Generally, the limitation period under the limitation statute(s) does not apply to a customary landowner. However, the case of Akpan Awo V Cookey Gam elucidated upon circumstances that may give rise to the right of prescription under customary law. In that case, the court noted that the defendant must establish all the following:

  • That he is an adverse possessor: meaning that he does not derive the right of possession from the owner of the land-Epelle V Ojo. E.g. a tenant is not an adverse possessor.
  • That he took possession of the land under a mistaken belief that he had title to it. In Nwakobi V Nzekwu, since the defendants knew that they were trespassers, they had no right of prescription.
  • The plaintiff (owner) had knowledge of his (the defendant’s) adverse possession but acquiesced[11] in it. Knowledge may be actual, constructive or implied. In family land, the family may be presumed to have knowledge where the important members of the family have knowledge of adverse possession.
  • Relying on the acquiescence, the defendant has altered his position[12].
  • There is no justification for the plaintiff’s acquiescence: the silence or inaction of the plaintiff (owner) could be due to intimacy, blood ties, family relationships… with the adverse possessor.
  • There must be sufficient lapse of time capable of establishing acquiescence on the part of the plaintiff: it all depends on the facts of each case. In this case (Akpan Awo V Cookey Gam) 21years sufficed. In Okiade V Morayo, 5 years was sufficient.

:: The right of Prescription under Islamic Law: recognises the right of prescription (Hauzi) as a rule rather than an exception. The rule was explained in Yaro Ningi V Dan Katsina as follows:

  • The defendant (adverse possessor) must have been in at least Ten years undisturbed possession of the land.
  • The owner must have stood by and watched.
  • The parties are not related by blood.

Unlike the Cookey Gam case, under Islamic Law, there is no need for the adverse possessor to have changed his position or spent money on the property.

SPECIFIC LAND RIGHTS

With the introduction of the Land Use Act, the proprietary interests that existed over land has been converted to right of occupancy.

The categories of Proprietary interests include:

  • Right of occupancy.
  • Sublease
  • Under-lease.
  • A charge by way of legal mortgage.
  • Right of entry or re-entry in relation to the first four listed.
  • Right, easement or privilege in or over land equivalent to any of the interests in the first four above listed.

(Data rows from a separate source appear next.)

Sc3RuCoAl4 (space group P-6) by DFT-r2SCAN → average volume per atom 16.8 Å3/atom
tetragonal PtIr (space group P4/nmm, #129), (100) face, 5.5 Å film by DFT-HSE06 → calculated band gap 0.00 eV
orthorhombic Sn<sub>2</sub>PtPd<sub>2</sub> (space group Cmc2<sub>1</sub>, #36), (100) face, 8.6 Å film by DFT-r2SCAN → workfunction 4.61 eV
Ga11GeSe6S6 (space group P31m), close pair by rVV10 → calculated widest gap in the density of states around E<sub>F</sub> 0.516 eV, calculated electronic gap between occupied and empty levels 0.516 eV
tetragonal Ru<sub>2</sub>SrGeAs (space group I4mm, #107), neutral strontium self-interstitial (Sr<sub>i</sub>), 25-atom cell, from the pure elements by PET-OMAD-S (machine-learned potential) → formation energy E<sub>f</sub> 4.68 eV
monoclinic Sn<sub>2</sub>Ti<sub>2</sub>ZrSe<sub>10</sub> (space group C2/m, #12) by r2SCAN+D3(BJ) → mean spacing of neighbouring layers 6.151 Å
orthorhombic RhIrSr<sub>6</sub> (space group Amm2, #38), neutral carbon interstitial defect (C<sub>i</sub>), 24-atom cell, from the pure elements by r2SCAN+D3(BJ) (remark: doubtful) → formation energy E<sub>f</sub> 0.73 eV
Ti2TaZn (space group P4/mmm), (110) surface, 6.8 Å film by DFT-PBEsol (remark: doubtful: the cells may differ in a second way, such as a distortion that only some of them made, so their differences needn't come from the stated change) → surface formation energy 2.12 J m⁻²
In3Al2N5 (space group Imm2) by LMBJ → calculated widest gap in the density of states around E<sub>F</sub> 1.503 eV, calculated electronic gap between occupied and empty levels 1.503 eV [observed: Al0.40In0.60N (alloy, P63mc): optical gap 2.3 eV (film, 298 K, apparent gap, high residual carrier concentration, optical transmittance)]
monoclinic MoTiHf<sub>2</sub>Si<sub>2</sub> (space group P2<sub>1</sub>/m, #11), (100) face, 13.8 Å film by TASK → calculated band gap 0.00 eV
Cd3PbS4 (space group Pm-3m) by r2SCAN+rVV10 → heat of formation -0.70 eV/atom
tetragonal SnGaMg<sub>6</sub> (space group P4/mmm, #123) by DFT-r2SCAN → cell parameter a 4.397 Å, lattice parameter c 8.732 Å
monoclinic InCu<sub>8</sub>Mg<sub>3</sub> (space group Cm, #8), lithium-for-copper substitution (Li<sub>Cu</sub>) (site 1 of 4), 1 in 24 by DFT-r2SCAN → substitution energy E<sub>sub</sub> -0.01 eV
orthorhombic W<sub>3</sub>Ta<sub>13</sub> (space group Amm2, #38), neutral hydrogen interstitial defect (H<sub>i</sub>), 32-atom cell, W-rich by optB88-vdW (remark: doubtful: it includes the strain energy of another functional's geometry) → formation energy E<sub>f</sub> -0.39 eV
tetragonal Cu<sub>2</sub>CaO<sub>4</sub> (space group I4<sub>1</sub>/a, #88) by DFT-HSE06 → calculated widest gap in the density of states around E<sub>F</sub> 2.186 eV, calculated electronic gap between occupied and empty levels 2.186 eV
monoclinic ordered Sn<sub>0.4</sub>Ge<sub>0.6</sub>Se<sub>0.8</sub>Te<sub>0.2</sub> (space group Cm, #8), (010) face, 4.1 Å film by DFT-HSE06 → calculated band gap 1.53 eV
tetragonal RuCaAsF (space group P4/nmm, #129), (100) face, 12.1 Å film by GAM → calculated band gap 0.00 eV
monoclinic BiAg<sub>5</sub>Te<sub>6</sub> (space group C2/m, #12), (010) face, 18.6 Å film by DFT-HSE06 (remark: doubtful: it includes the strain energy of another functional's geometry) → surface formation energy 0.32 J m⁻²
monoclinic Mg<sub>3</sub>CaO<sub>12</sub> (space group C2, #5) by DFT-r2SCAN → average volume per atom 10.0 Å3/atom
triclinic PbCu<sub>4</sub>Pt<sub>3</sub> (space group P-1, #2) by DFT-HSE06 → electronic density of states near the Fermi level (within about 0.4 eV) 0.232 states/eV per atom
monoclinic ordered GaP<sub>0.2</sub>As<sub>0.4</sub>Sb<sub>0.4</sub> (space group Cm, #8) by DFT-r2SCAN → electron effective mass 0.05 m₀
cubic ordered Hf<sub>0.75</sub>Ti<sub>0.25</sub>O<sub>2</sub> (space group P-43m, #215), neutral hafnium self-interstitial (Hf<sub>i</sub>), 24-atom cell, from the pure elements by DFT-r2SCAN (remark: doubtful: two programs disagree under PBEsol) → formation energy E<sub>f</sub> 3.76 eV
tetragonal PbHfMg<sub>2</sub> (space group P4/mmm, #123) by LAK → electronic density of states near the Fermi level (within about 0.4 eV) 0.431 states/eV per atom
tetragonal Sn<sub>2</sub>ZnBeAs<sub>4</sub> (space group I-4, #82), (100) face, 11.4 Å film by DFT (LDA) → IP 4.99 eV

## defect chalcopyrite zinc indium selenide
PBE+D4 results
remark: without LO-TO splitting
highest Γ-point phonon frequency: 237 1/cm

## FeNiP [Pm], +2% biaxial strain in the (010) plane
PET-OMat-S (machine-learned potential) results
total energy per atom referenced to zero strain: 7.814 meV/atom
⟨σ_∥⟩ (tension positive): 5.292 GPa

## RbPbBr2I [P4/mmm]
GW (G0W0@PBE) results
calculated band gap: 2.32 eV

## rhombohedral Al₂NP [R3m, no. 160]
PBEsol results
atomic volume: 14.9 Å³/atom

## tetragonal Al₂BiScO₆ [I4̄2m, no. 121]
RPBE results
calculated minimum direct band gap: 2.824 eV

## pyrochlore lanthanum hafnate [Fd3̄m, no. 227]
r2SCAN0 results
calculated minimum direct band gap: 7.253 eV

## cubic lead scandium niobate [Fm3̄m, no. 225]
MACE-MPA-0 (machine-learned potential) results
formation enthalpy: -2.39 eV per atom

## Re4S3Te5 [P3m1]
rVV10 results
atomic volume: 22.6 Å³/atom

## cubic LiNaO [F4̄3m, no. 216]
PBEsol results
atomic volume: 11.6 Å³/atom

## cubic perovskite lead titanate, input space group Pmmm, No. 47
LDA results
remark: without LO-TO splitting
highest Γ-point phonon frequency: 509 1/cm
measured: PbTiO3 (tetragonal perovskite, P4mm): highest zone-centre phonon 626.8 cm⁻¹ (ceramic, 300 K, unpolarised Raman)

## monoclinic Pt₃CoGeSi₃ [Pm, no. 6]
LAK results
atomic volume: 14.8 Å³/atom

## cubic AlFeCo₂ [Fm3̄m, no. 225], uniaxial [001] strain of +1%
PBE+rVV10L results
magnetic moment per atom: 1.25 μB per atom
measured: unstrained AlFeCo2 (Fm-3m): saturation moment per atom 1.35 μB (polycrystal, 4.2 K, SQUID magnetometry)

## SiSn [P3m1], +2% biaxial strain in the (11-20) plane
PBEsol results
density of electronic states g(E) within roughly 0.2 eV on either side of the Fermi level: 0.189 states/eV per atom
total energy per atom referenced to zero strain: 7.178 meV/atom
⟨σ_∥⟩ (tension positive): 2.146 GPa

## hexagonal HfTa₃C₂ [P6₃/mmc, no. 194]
PBEsol results
atomic volume: 14.1 Å³/atom

## triclinic Cd₃SSeTe [P1, no. 1], 71% unlike-species pairs, Cm ordering
PBE results
a-axis length: 4.419 Å
cell parameter along the b axis: 6.234 Å
c-axis lattice parameter: 7.654 Å
density: 5.232 g/cm^3
mean nearest-neighbour (NN) spacing: 2.642 Å

## CuGa2SnN4 [P-6m2]
PET-MAD-S 1.6 (machine-learned potential) results
stiffness matrix element C44: 68.77 GPa

## tetragonal MgO (magnesium oxide) [P4₂/mnm, no. 136], lattice fixed to that of ZnO
PBEsol results
remark: without LO-TO splitting
highest Γ-point phonon frequency: 613 1/cm
measured: unstrained MgO (rocksalt, Fm-3m): highest zone-centre phonon 396 cm⁻¹ (single crystal, 300 K, infrared spectroscopic ellipsometry)

## cubic ZrC₁₂ [Fm3̄m, no. 225]
RPBE results
remark: doubtful: it includes the strain energy of another functional's geometry
formation enthalpy: 2.10 eV per atom

## orthorhombic Sn₃Zr₃N₈ [Imm2, no. 44]
PET-MAD-S 1.6 (machine-learned potential) results
atomic volume: 13.4 Å³/atom

## orthorhombic Li₂SiO₃ (lithium metasilicate) [Cmc2₁, no. 36], -2.4% biaxial (100) strain at constant perpendicular cell length
PBE results
CBM effective mass: 0.57 m₀

## hexagonal TaCo₆GeSi [P6̄, no. 174], ferromagnetic
LDA results
remark: doubtful: it includes the strain energy of another functional's geometry
formation enthalpy: -0.17 eV per atom

## tetragonal MgSnO₂ [P4mm, no. 99]
r2SCAN+D3(BJ) results
atomic volume: 17.3 Å³/atom

## WHfS2Se2 [P3m1]
rev-vdW-DF2 results
formation enthalpy: -0.94 eV per atom

## GaSc4N5 [R3m]
optB86b-vdW results
remark: doubtful
reciprocal of the direction-averaged inverse hole effective mass: 2.206 m₀

## G-phase Ni₁₆Mg₆Si₇
PBE results
atomic volume: 12.4 Å³/atom

## ScNbVMo [Pm], +1.5% uniaxial strain along [100]
PBE results
atomic volume: 17.1 Å³/atom

## α-quartz SiO2 [P3121], -0.75% biaxial strain in the (0001) plane
PBE+D3(BJ) results
remark: doubtful
reciprocal of the direction-averaged inverse hole effective mass: 3.247 m₀

## δ-hafnium nitride, +1.5% biaxial strain parallel to (001)
PBE results
density: 13.27 g/cm^3
mean nearest-neighbour (NN) spacing: 2.261 Å
minimum distance from N to its nearest neighbors: 2.261 Å
longest N bond length in the first coordination shell: 2.308 Å
perpendicular strain ε_⊥ along the (001) normal: -0.546 %
measured: unstrained HfN (NaCl type, Fm-3m): density 13.8 g/cm³ (X-ray density)

## AlB2-type titanium diboride
PBE results
density of electronic states g(E) within roughly 0.2 eV on either side of the Fermi level: 0.132 states/eV per atom
ω_p ∥ c: 3.364 eV
(ρλ)_avg over directions: 23.31 10⁻¹⁶ Ω m²
basal-plane ρλ: 21.28 10⁻¹⁶ Ω m²
ρ × λ parallel to the c axis: 28.81 10⁻¹⁶ Ω m²

## orthorhombic TaTiC₂ [Pmmn, no. 59], uniaxial [100] strain of +2.4%
MACE-MPA-0 (machine-learned potential) results
total energy per atom referenced to zero strain: 9.247 meV/atom
axial stress under uniaxial loading (tensile positive): 11.46 GPa

## rhombohedral HgCdCe₂O₆ [R32, no. 155], +2.4% biaxial strain parallel to (112̄0)
CHGNet 0.3.0+D3(BJ) (machine-learned potential) results
atomic volume: 15.7 Å³/atom

## cubic In₂PdLi [Fm3̄m, no. 225]
r2SCAN results
density of electronic states g(E) within roughly 0.2 eV on either side of the Fermi level: 0.250 states/eV per atom
average Fermi velocity: 11.12 10⁵ m/s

All other interests are equitable interests.

 

 

[1] Since land was largely communal, it is arguable that king Dosumu had nothing to cede as land was never vested in him but in the community. We should not bother ourselves with this argument.

[2] These lands were under the control of the colonial government.

[3] Within the legislative competence of the state legislature.

[4] Intention to continue having exclusive possession.

[5] For example through first settlement or conquest.

[6] Through transfer. Maybe sale, alienation and so on.

[7] Ibid.

[8] Note that this definition of ownership is subject to various statutory and common law limitations like, sc 22 LUA which requires the consent of the governor to be sought before land is alienated, nuisance, Rylands v Fletcher. Thus the owner of a land is not the “alpha and omega” as he cannot use his land in any manner if such use would contradict or contravene the law.

[9] State ownership of land dates back to the Treaty of Concession 1861 which led to the promulgation of certain Land acquisition statutes.

[10] These rights are subject to the right of the true owner.

[11] Acquiescence meaning that the plaintiff (landowner) did not protest.

[12] Maybe by making improvements on the land or spending money on the property.